* **What you need to do**
A) Using the BentoML project description, please explain in one or two sentences how the framework makes Docker containers simple.
B) Answer these from the BentoML project description:
(i) Under which license is BentoML listed?
(ii) What two options are named for deploying to production?
(iii) In which file are APIs defined?

* **Document section**
--- --- ---

Skip to main content

BentoML: Build Production-Grade AI Applications

Project description

BentoML: Unified Model Serving Framework

Unified Model Serving Framework

🍱 Build model inference APIs and multi-model serving systems with any open-source or custom AI models. 👉 Join our Slack community!

License: Apache-2.0 Releases CI Twitter Community

What is BentoML?

BentoML is an open-source model serving framework, simplifying how AI/ML models gets into production:

  • 🍱 Easily build APIs for Any AI/ML Model. Turn any model inference script into a REST API server with just a few lines of code and standard Python type hints.
  • 🐳 Docker Containers made simple. No more dependency hell! Manage your environments, dependencies and models with a simple config file. BentoML automatically generates Docker images, ensures reproducibility, and simplifies how you run inference across different environments.
  • 🧭 Maximize CPU/GPU utilization. Improve your API throughput and latency performance leveraging built-in serving optimization features like dynamic batching, model parallelism, multi-stage pipeline and multi-model inference-graph orchestration.
  • 👩‍💻 Build Custom AI Applications. BentoML is highly flexible for advanced customizations. Easily implement your own API specifications, asynchronous inference tasks; customize pre/post-processing, model inference logic; and define model composition; all using Python code. Supports any ML framework, modality, and inference runtime.
  • 🚀 Build for Production. Develop, run and debug locally. Seamlessly deploy to production with Docker containers or BentoCloud.

Getting started

Install BentoML:

# Requires Python≥3.8
pip install bentoml torch transformers

Define APIs in a service.py file.

--- --- ---

* **Data**
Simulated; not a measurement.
{"formula": "MgCuBi", "space_group": "F-43m", "property": "electron–phonon coupling and superconductivity", "method": {"name": "Harmonic phonons and their coupling to the electrons by linear response in PBEsol, with spin–orbit coupling, and then the isotropic Eliashberg equations, with an assumed μ* of 0.13, the conventional value (arXiv:cond-mat/9604124), which we take at the phonons' root mean square energy", "program": "dft", "known_error": "In our tests on 11 heavy superconductors it gave 0.4 to 3.4 times the measured transition temperatures, and typically 0.8 times."}, "notes": ["The mesh of phonons stands for a supercell 13 Å wide. The electrons' smearing of 0.4 eV, with which the phonons were calculated, can hide a weak charge-density wave. For the sums over the Fermi surface, the phonons and their coupling were interpolated onto a much denser mesh.", "A transition temperature of zero means that none was found down to 0.1 K.", "It's in PBEsol since we don't run r²SCAN's linear response with spin–orbit coupling."], "caution": "Some of these results are doubtful; see the notes after them.", "values": {"electron_phonon_coupling_lambda": 0.18, "lambda_by_the_element_that_moves": {"Mg": 0.03, "Cu": 0.05, "Bi": 0.1}, "three_lowest_branches_share_of_lambda_percent": 66, "most_strongly_coupled_share_of_the_zone_that_gives_half_of_lambda_percent": 35, "superconducting_temperature_K": 0.0, "superconducting_temperature_at_other_mu_star_K": {"0.10": 0, "0.16": 0}, "superconducting_temperature_anisotropic_K": 0.0, "sommerfeld_coefficient_with_phonon_enhancement_mJ_per_K2_per_mol_of_formula_units": 1.4, "states_of_both_spins_at_fermi_level_per_eV_per_atom": 0.17, "plasma_energy_eV": 3.4, "root_mean_square_fermi_speed_1e6_m_per_s": 0.73, "coupling_weighted_logarithmic_mean_phonon_energy_meV": 10, "coupling_weighted_root_mean_square_phonon_energy_meV": 14, "lambda_times_mean_square_phonon_energy_meV2": 34, "phonon_energy_below_which_half_of_lambda_lies_meV": 9.2, "highest_phonon_energy_meV": 29}, "structure": {"cell": {"a": 6.36}, "sites": [["Mg", "4a", 0, 0, 0], ["Cu", "4c", 0.25, 0.25, 0.25], ["Bi", "4b", 0.5, 0.5, 0.5]], "relaxed_in": "r²SCAN", "starting_structure": "a calculated one from the Materials Project"}, "ground_state": {"method": "r²SCAN", "program": "dft", "energy_above_hull_meV_per_atom": 29, "magnetic_order": "none"}, "notes_on_the_results": {"notes": ["The values aren't for the structure given, but for the one to which it relaxes again in PBEsol without spin–orbit coupling, where its volume is 1.1% smaller.", "With an eighth of the points on the mesh for the Fermi surface, λ comes out 3% higher. The full mesh's density of states is within 3% of the converged one. The phonons' own mesh wasn't refined. The phonons were calculated directly at none of the wavevectors that would double the primitive cell, so an instability there could be missed."]}, "run_times": {"this_property": ["PBEsol single point (3 atoms, 5×5×5 k-mesh): 4 s on 4 vCPUs (AMD EPYC).", "PBEsol relaxation, 2 runs (3 atoms, 4 steps): 6 s (9×9×9 k-mesh) and 10 s (15×15×15 k-mesh) on 4 vCPUs (AMD EPYC).", "PBEsol+SOC DFPT electron–phonon coupling with its ground state, Boltzmann resistivity and Eliashberg equations (3 atoms, 9×9×9 k-mesh, 3×3×3 q-mesh, 22×22×22 fine k- and q-mesh): 5.2 min on 60 vCPUs (AMD EPYC).", "Together these used 5.2 vCPU-hours."]}}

--- --- ---

* **Task answers**
A) Environments, dependencies and models are managed with a simple config file. BentoML also automatically generates Docker images, ensures reproducibility, and simplifies how inference is run across different environments.

B)
(i) Apache-2.0
(ii) Docker containers or BentoCloud
(iii) service.py